Getting Started with FiftyOne Enterprise#

Follow this guide to create your first dataset in FiftyOne Enterprise 🚀

Configure cloud credentials#

An admin user must configure cloud credentials once for a deployment in order for users to view datasets:

getting-started-cloud-creds

Create a dataset via the SDK#

Install the FiftyOne Enterprise Python SDK#

  1. Navigate to the Settings > API keys page

  2. Copy and execute the provided bash command to install the SDK in your virtual environment

getting-started-install-sdk

If you plan to work with video datasets, you’ll also need to install FFmpeg:

sudo apt install -y ffmpeg

Connect to your deployment#

To connect to your FiftyOne Enterprise deployment, you must provide your API URI and API key:

export FIFTYONE_API_URI=XXXXXXXX
export FIFTYONE_API_KEY=YYYYYYYY

You can create an API key and locate your deployment’s URI on the Settings > API keys page of the FiftyOne Enterprise App:

api-key-generate

You can use the fiftyone config CLI method to verify that you have correctly configured your API URI and API key:

$ fiftyone config
{
    ...
    "api_uri": "XXXXXXXX",
    "api_key": "YYYYYYYY",
    ...
}

You can also verify that your API connection is working correctly by executing the following method:

# if this fails, you may have the open source SDK installed
import fiftyone.management as fom

# if this succeeds, your API connection is working
fom.test_api_connection()

Set cloud credentials locally#

Next, configure the appropriate environment variables to register your cloud credentials in your local environment:

Set the following environment variables:

export AWS_ACCESS_KEY_ID=...
export AWS_SECRET_ACCESS_KEY=...
export AWS_DEFAULT_REGION=...

Refer to this page for more information about interacting with cloud-backed media in FiftyOne Enterprise.

Import your data#

Importing directly from cloud bucket#

The example code below shows the basic pattern for creating new datasets and populating them directly from cloud storage via the FiftyOne Enterprise Python SDK:

import fiftyone as fo
import fiftyone.core.storage as fos

dataset = fo.Dataset("<name>")

s3_files = fos.list_files("s3://<bucket>/<prefix>", abs_paths=True)

samples = []
for s3_uri in s3_files:
    if s3_uri.lower().endswith(".jpeg"):
        sample = fo.Sample(filepath=s3_uri)
        samples.append(sample)

dataset.add_samples(samples)

# You must mark the dataset as persistent to access it in the UI
dataset.persistent = True

Refer to this page for more information about importing your media and labels into FiftyOne via Python.

Migrate from FiftyOne open-source#

If you have an existing FiftyOne open-source dataset with locally stored media, you can migrate it to FiftyOne Enterprise and upload your media to cloud storage.

Refer to this page for detailed instructions on migrating datasets from FiftyOne open-source to FiftyOne Enterprise.

Compute metadata#

All datasets/views provide a builtin compute_metadata() method that you can invoke to efficiently populate the metadata field of your samples with basic media type-specific metadata such as file size and image/video dimensions for all samples in a collection:

dataset.compute_metadata()

sample = dataset.first()
print(sample.metadata)

It is highly recommended to keep the metadata field populated for all samples of your datasets because it provides useful information upon which to search/filter and it enables the sample grid’s tiling algorithm to run more efficiently.

You can verify that all samples in a dataset/view have metadata as follows:

assert len(dataset.exists("metadata", False)) == 0

Create a dataset via the UI#

Note

An admin must follow these instructions to install the @voxel51/io and @voxel51/utils plugins in order for users to perform imports and compute metadata via the FiftyOne Enterprise UI.

Import your data#

To create a new dataset, click on the “New dataset” button in the upper right corner of the FiftyOne Enterprise homepage.
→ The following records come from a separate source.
Relaxed structures: TbIr2Ge2

Films of TbIr2Ge2 with (100) faces were cut to different thicknesses. Each has the bulk's composition, and bare surfaces. The in-plane lattice was held at the bulk's, and all atoms relaxed.

TbIr2Ge2 (P4/nmm), spin-polarized, relaxed in PBEsol:
{"group": "P4/nmm", "origin": 2, "cell": {"a": 4.171, "c": 10.059}, "sites": [["Ge", "2b", 0.25, 0.75, 0.5], ["Ge", "2c", 0.25, 0.25, 0.1322], ["Ir", "2a", 0.25, 0.75, 0], ["Ir", "2c", 0.25, 0.25, 0.3701], ["Tb", "2c", 0.25, 0.25, 0.7479]]}

The (100) surface of TbIr2Ge2 (P4/nmm), 6.3 Å film, spin-polarized, relaxed in PBEsol:
15
Lattice="4.171 0 0 0 10.0585 0 0 0 17.171" pbc="T T F"
Ge 0 1.275 6.332
Ge 2.085 5.006 6.353
Ir 0 3.725 6.504
Ir 2.085 0.142 6.72
Tb 0 7.572 6.744
Tb 2.085 2.538 8.586
Ge 0 4.948 8.586
Ir 2.085 6.295 8.586
Ge 2.085 8.698 8.586
Ir 0 9.975 8.586
Tb 0 7.572 10.427
Ir 2.085 0.142 10.451
Ir 0 3.725 10.667
Ge 0 1.275 10.839
Ge 2.085 5.006 10.818

The (100) surface of TbIr2Ge2 (P4/nmm), 8.3 Å film, spin-polarized, relaxed in PBEsol:
20
Lattice="4.171 0 0 0 10.0585 0 0 0 19.2565" pbc="T T F"
Ge 0 1.135 6.347
Ge 2.085 4.922 6.287
Ir 0 3.609 6.4
Tb 0 7.576 6.821
Ir 2.085 10.054 6.791
Tb 2.085 2.5 8.381
Ge 0 4.873 8.51
Ir 2.085 6.207 8.483
Ir 0 9.941 8.631
Ge 2.085 8.614 8.754
Ge 0 1.445 10.503
Ir 2.085 0.117 10.626
Ge 2.085 5.186 10.746
Ir 0 3.851 10.774
Tb 0 7.559 10.875
Tb 2.085 2.483 12.436
Ir 0 0.005 12.465
Ir 2.085 6.45 12.856
Ge 2.085 8.924 12.909
Ge 0 5.136 12.97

A pop-up will appear alowing you to choose a name and optional description/tags for the dataset:

create-dataset

You can then use the import_samples operator to import media and labels stored in a cloud storage bucket:

getting-started-install-sdk

Compute metadata#

You can use the compute_metadata operator to efficiently populate the metadata field of your samples with basic media type-specific metadata such as file size and image/video dimensions for all samples in a collection:

getting-started-compute-metadata

It is highly recommended to keep the metadata field populated for all samples of your datasets because it provides useful information upon which to search/filter and it enables the sample grid’s tiling algorithm to run more efficiently.